The school commands specify how many instances of each minnow to launch. Any number of file2words and count minnows could be specified.

When this script is run thru bait.py in the example directory, as

../bait/bait.py --backend mpi-config -v files in.* -p ../minnow < in.wc > outfile

using -mpi-config as the backend, then bait.py produces the following lines in outfile. (Note that if --backend mpi is used, bait.py will launch the parallel job immediately after processing it.)
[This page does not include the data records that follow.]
Simulation summary

DFT (r2SCAN) gives MnFe2S4 [I-4] (start: r²SCAN) a band gap of the r2SCAN run from which G0W0 starts of 0.69 eV.

r2SCAN predicts that ZrNbCu$_{2}$GeSi [I4mm, tetragonal] has a density of 7.56 g/cm³, an energy above competing phases of 32 meV/atom, a cohesive energy of 5.30 eV/atom and a states at Fermi level of 0.30 per eV per atom.

derived from HSE06, and from the study of a defect (r2SCAN+rVV10, against HSE06's band edges, with one trapped carrier's self-interaction removed) gives Na at the Cd position in Cd$_{4}$PS$_{2}$Cl [I$\bar{4}$, tetragonal] a distance of the dopant's acceptor level from the nearer band edge of 0.81 eV.

HSE06 gives K$_{2}$Ba$_{10}$Si$_{4}$O$_{19}$ [P4/m, tetragonal] a calculated band gap of 3.19 eV.

r2SCAN gives Na$_{2}$Ca$_{3}$H$_{2}$(PO$_{4}$)$_{2}$ [P2$_{1}$/c, monoclinic] a net moment of 0.00 μB/atom.

DD-RSH-CAM with spin-orbit coupling predicts that LiLaMo$_{6}$Se$_{6}$S$_{2}$ [P1, triclinic] has a calculated band gap of 1.31 eV.

r2SCAN+rVV10 predicts that PtTlPb intermetallic [P4/nmm, tetragonal] has a volume of 24.6 Å³/atom.

r2SCAN+D4 gives orthorhombic GeS [Pnma, orthorhombic] a volume of 21.3 Å³/atom. When it is measured, the volume is 20.54 Å³/atom (diffraction).

r2SCAN gives the palladium iridium sulfide Pd$_{7}$IrS$_{8}$ [P$\bar{4}$, tetragonal] a density of 7.16 g/cm³, an energy above competing phases of 55 meV/atom and a cohesive energy of 4.12 eV/atom.

r2SCAN+rVV10 predicts that BeWO$_{4}$N$_{2}$ [P6$_{3}$mc, hexagonal] has an energy of formation of -1.89 eV/atom.

r2SCAN+D4 gives Sb$_{4}$Se$_{3}$ [R$\bar{3}$m, rhombohedral] a volume of 28.7 Å³/atom.

r2SCAN+rVV10 gives the (001) LiVO$_{2}$(OH)$_{2}$ surface [P2$_{1}$, monoclinic] a surface energy of 0.35 J/m2.

RPBE gives the lanthanum silver antimonide La$_{5}$Ag$_{2}$Sb [I4/mcm, tetragonal] (compare: mixture) a volume in RPBE of 32.40 Å³ per atom, a formation energy in RPBE of -0.434 eV per atom and a largest moment on an atom in RPBE of 0.00 μB.

r2SCAN+U+rVV10 predicts that the calcium nickel oxide Ca$_{2}$Ni$_{3}$O$_{8}$ [P4$_{3}$32, cubic] has a net moment of 0.00 μB/atom.

evGW0 from r2SCAN gives SnSiO$_{3}$ [R$\bar{3}$, rhombohedral] a least direct gap by evGW0 of 5.39 eV.

r2SCAN+DMFT at 600 K gives CoAl2O4 [Fd-3m] (double counting: following, kelvin: 600) a magnetic ions' share of the states at the poorer edge of the gap by DMFT, taken as 0 if there is no gap or a wide band sets it of 76 %.

HSE06 predicts that OsTeS [P2$_{1}$3, cubic] has a calculated least direct gap of 1.12 eV and a calculated band gap with spin-orbit coupling of 0.64 eV.

r2SCAN gives the (010) surface of potassium indium niobium oxide K$_{2}$InNbO$_{5}$ [Ima2, orthorhombic] a surface energy of 0.69 J/m2.

r2SCAN+U gives the manganese hafnium selenide MnHf$_{3}$Se$_{7}$ [P$\bar{3}$, trigonal] a net moment of 0.00 μB/atom.

r2SCAN predicts that OsSi$_{2}$P$_{4}$ [Cm, monoclinic] has a bulk modulus of 151 GPa.

r2SCAN+rVV10 gives the (0001) surface of NaAcTe2 [R-3m] an ionization energy of 4.15 eV.

r2SCAN predicts that the (010) surface of KNa10Al11O22 [Cm] has a surface energy of 1.13 J/m2.

r2SCANh gives the lanthanum arsenide LaAs [F$\bar{4}$3m, cubic] a volume of 39.3 Å³/atom. Measurements on LaAs (Fm-3m) find a volume of 29.09 Å³/atom (diffraction).

G0W0@r2SCAN, before the exciton gives CrSn$_{2}$O$_{4}$(PO$_{4}$)$_{2}$ [P$\bar{1}$, triclinic] a calculated band gap by G0W0, before the exciton of 5.06 eV.

DD-r2SCANH with spin-orbit coupling gives TlB3O5 [P212121] an excess of the least direct gap over the band gap by DD-r2SCANH of 0.20 eV.

r2SCAN+U gives the cerium copper oxide Ce$_{9}$Cu$_{2}$O$_{20}$ [I4$_{1}$/a, tetragonal] a density of 6.97 g/cm³ and an energy above competing phases of 40 meV/atom.

r2SCANh predicts that the zinc platinum tantalum oxide Zn$_{7}$PtTa$_{16}$O$_{48}$ [C2/m, monoclinic] has a density of 8.66 g/cm³ and an energy above competing phases of 30 meV/atom.

HSE06 predicts that TiGe$_{2}$O$_{6}$ [Pbcn, orthorhombic] has a net moment of 0.00 μB/atom.

HSE06 gives K3TlPt2Te4 [C2] a calculated band gap of 1.45 eV.

r2SCAN gives TiNbMo [I4mm] a net moment of 0.00 μB/atom.

HSE06+D3 predicts that P2O3 [P-1] has a calculated least direct gap of 1.82 eV, a density of 2.72 g/cm³ and an energy above competing phases of 53 meV/atom. Experimentally, P2O3 (P21/m) has a density of 2.135 g/cm³ (294 K, dilatometry).

r2SCAN predicts that the (201) surface of zirconium tantalum gallium carbide Zr$_{3}$Ta$_{2}$Ga$_{3}$C [Cmcm, orthorhombic] has a work function of 3.72 eV.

-n 1 ../minnow/filegen in.bottle in.cc in.cc.jon in.filelist in.pp in.rmat in.slow in.wc in.wrapsink in.wrapsource in.wrapsourcefile in.wrapss --phish-backend mpi --phish-minnow filegen 1 1 0 --phish-out 1 0 0 roundrobin 5 1 0 : &
-n 5 ../minnow/file2words --phish-backend mpi --phish-minnow file2words 2 5 1 --phish-in 1 0 0 roundrobin 5 1 0 --phish-out 5 1 0 hashed 3 6 0 : &
-n 3 ../minnow/count --phish-backend mpi --phish-minnow count 3 3 6 --phish-in 5 1 0 hashed 3 6 0 --phish-out 3 6 0 single 1 9 0 : &
-n 1 ../minnow/sort 10 --phish-backend mpi --phish-minnow sort 4 1 9 --phish-in 3 6 0 single 1 9 0 --phish-out 1 9 0 single 1 10 0 : & 
-n 1 ../minnow/print --phish-backend mpi --phish-minnow print 5 1 10 --phish-in 1 9 0 single 1 10 0

which is the format of an mpiexec config file. There is one line per minnow, as defined by the input script. The "-n N" specifies how many copies of the minnow will be invoked. The next argument is the name of the minnow executable, followed by any minnow arguments, followed by backend-specific arguments such as "-minnow", "-in", and "-out" that encode the communication patterns between the minnows.

This outfile can be launched via the mpiexec command as:

mpiexec -configfile outfile

for MPICH, or as

mpiexec `cat outfile`

for OpenMPI. (Note that if --backend mpi is used, bait.py will launch the parallel job immediately after processing it.)

This will launch 11 independent processes as an MPI job. Each process will call the PHISH library to exchange datums with other processes in the pattern indicated in the diagram. The datum exchanges will be performed via MPI\Send() and MPI\_Recv() calls since the MPI backend of the PHISH library is being invoked.